College students confirm long-held prediction about atmospheric gravity waves

Two humans stand on a tarp on a grassy field as they release a large white balloon into the air, the sun glaring behind it as the contrails streak the blue sky above.

College students' measurements during a "ring of fire" solar eclipse last year have confirmed a long-held prediction about mysterious gravity waves in Earth's atmosphere.The students confirmed the prediction by identifying a signature of the waves in data obtained from the NASA-sponsored Nationwide Eclipse Ballooning Project (NEBP) during the annular solar eclipse on Oct. 14, 2023.

New Mexico was the ideal location to connect the dots between the solar eclipse and the creation of atmospheric gravity waves — ripples that occur in Earth's atmosphere. (These should not be confused with gravitational waves, which are ripples in space-time first proposed by Albert Einstein.)

Related: NASA balloon observes glowing blue clouds in Earth's upper atmosphere (video)

"New Mexico looked especially promising," Jie Gong, a researcher in the Climate and Radiation Laboratory at NASA's Goddard Space Flight Center in Greenbelt, Maryland, and co-investigator of the research on atmospheric gravity waves, said in a statement. "The majority of atmospheric gravity sources are convection, weather systems, and mountains. We wanted to eliminate all those possible sources."

Starting the day before the eclipse, the teams worked in shifts to release a balloon every 15 minutes. The instruments aboard each balloon measured the temperature, humidity, wind direction and speed, and location throughout the different levels of Earth's atmosphere. After studying the information closely for months, the teams identified a pattern indicating that atmospheric gravity waves had occurred.

"We put all the data together according to time, and when we plotted that time series, I could already see the stripes in the signal," Gong said. "I bombarded everybody's email.
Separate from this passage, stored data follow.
An In atom (bonded to 4 O at 2.05 to 2.10 Å) in InGaZnO$_{4}$ (amorphous, low density, 4.75 g/cm³) (defect-free, quenched sample 8) was studied in LAK on r2SCAN geometries (remark: such values missed their lab check, which had only other elements; a learned potential made the glass; the sign means little, as η is near 1), where its quadrupole coupling C_Q of ¹¹⁵In equals 129 MHz.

First-principles data

r2SCAN meta-GGA predicts that an interstitial oxygen atom in tetragonal diplatinum silicide has a single-atom oxygen binding energy in the host of -0.73 eV, a V(host + one O atom) − V(host) of 10.0 Å3 and a change in total magnetic moment of the cell on adding one O atom of 0.00 μB. r2SCAN meta-GGA predicts that double perovskite strontium magnesium tungstate [I4/m, No. 87] has an average volume per atom of 12 Å^3/atom. the study of a defect (r²SCAN, against HSE06's band edges) predicts that gallium-site nickel in ordered Ga$_{0.75}$Al$_{0.25}$P [I$\bar{4}$2m, No. 121] has a defect formation energy at mid-gap under the most favorable growth conditions of 1.40 eV and a formation energy of the defect on its preferred site (Fermi level at midgap, most favourable chemical potentials) of 1.39 eV. r2SCAN meta-GGA gives HoNbB$_4$ [Pbam, No. 55] a density of 7.65 g/cm3, an energy relative to the most stable decomposition products of 137 meV/atom and a Fermi-level density of states of 0.14 per eV per atom. r²SCAN+rVV10 predicts that Mg(SH)I [P63mc] has a net spin moment of 0.0 μB per atom. r2SCAN meta-GGA predicts that an interstitial beryllium atom in Sc$_2$Ti$_2$N$_3$ [C2/m, No. 12] has a single-atom beryllium binding energy in the host of -2.14 eV, a V(host + one Be atom) − V(host) of 6.3 Å3 and a change in total magnetic moment of the cell on adding one Be atom of 0.00 μB. r2SCAN meta-GGA predicts that the Ho$_2$TaPt$_9$ (113) surface [P4/mmm, No. 123] (remark: on (113), next to Ho and Pt) has a r²SCAN co-adsorption energy of adjacent H$_2$S fragments of -2.03 eV. r2SCAN meta-GGA gives PbHoCuSe$_3$ [Pnma, No. 62] a formation energy from the elements of -1.2 eV per atom.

Simulation summary

compound	system	theory	remark	segregation energy from its most stable site in bulk Rh (negative if bound) [eV]
interstitial O at the asymmetric 35.4° grain boundary (1 -4 1)/(-11 -4 5) (Σ27) in fcc Rh	site ranked 104 of 146 from the most stable by a learned potential, 1.09 solute atoms per nm²	RPBE	not checked against measurements	-0.59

Simulation summary

DFT-LDA gives CdMg5S3Te3 in P3m1 a hole mass (harmonic mean over directions) of 0.330 m_e.
GGA-PBEsol predicts that Ca2Au2Pb in P4/mbm (-1% uniaxial strain along [110]) has a density of states within about 0.2 eV of the Fermi level of 0.390 states/eV per atom.
GGA-PBEsol gives ZnIn2Se4 in I-4 (+2% biaxial strain in the (001) plane, other dimensions held) (remark: doubtful: the pseudopotential, basis or grid may have caused an error) an energy relative to the unstrained cell of 6.459 meV/atom.
LAK gives Hg4Sb in R-3m (at 4.5 GPa) a computed band gap of 0.00 eV.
optB88-vdW//rev-vdW-DF2 gives the reaction TaCp(CO)4* → Ta(cyclo[CCHCHCHCH])(CO)4* + H* on Al-terminated Al3Ta(110) (remark: the same calculation in rev-vdW-DF2 missed its lab check) an activation energy from the adsorbed reactant of 1.46 eV and a transition-state energy relative to the gas-phase reactant of 0.57 eV.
Computed values

Calculations on a free-standing (011) slab of nonpolar orthorhombic (Pbcn) ZrO2 with 7 cation layers (indexed on a 5.0 × 5.6 × 5.2 Å cell, bare) with HSE06 on r2SCAN+rVV10 geometries (remark: not checked against measurements; the Pbcn crystal isn't quite a minimum; the film left that phase as it relaxed, and what it became depends on the search) yield a surface excess energy per unit area relative to the parent crystal, averaged over both sides of 1.530 J m-2, an energy with respect to the bulk monoclinic (P21/c) phase of 636.4 meV per cation and a magnitude of the vacuum potential step across the slab of 0.00 eV.

With LDA on r2SCAN+rVV10 geometries, we obtain for a free-standing HfO2 slab (parent phase: polar orthorhombic Pca21, orientation: (001), cation layers: 6) (polar axis c, at -1.5% biaxial strain, bare, faces named by its polarization as cut) (remark: not checked against measurements; the film left that phase as it relaxed, and what it became depends on the search) a (E_slab − N·E_bulk)/(2A), with E_bulk at the same strain as the slab of 1.858 J m-2, an E − E_bulk(monoclinic P21/c, unstrained) of 541.1 meV per cation and a vacuum level on the side the polarization points toward minus that on the opposite side of 0.00 eV.

With LDA on r2SCAN+rVV10 geometries, we obtain for a free-standing Hf0.5Zr0.5O2 slab (parent phase: polar orthorhombic Pca21, orientation: (011), cation layers: 8) (polar axis c, Hf and Zr in alternate planes, bare, faces named by its polarization as cut) (remark: not checked against measurements; the film left that phase as it relaxed, and what it became depends on the search) a surface excess energy per unit area relative to the parent crystal, averaged over both sides of 1.529 J m-2, an energy with respect to the bulk monoclinic (P21/c) phase of 490.4 meV per cation and a vacuum level on the side the polarization points toward minus that on the opposite side of 0.00 eV.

We were quite excited."

The students' discovery could help improve weather forecasting.

"Climate models are complicated, and they make some assumptions about what atmospheric factors to take into account," Angela Des Jardins, director of the Montana Space Grant Consortium, which led the NEBP, said in the statement. "Understanding how the atmosphere reacts in the special case of eclipses helps us better understand the atmosphere, which in turn helps us make more accurate weather predictions and, ultimately, better understand climate change."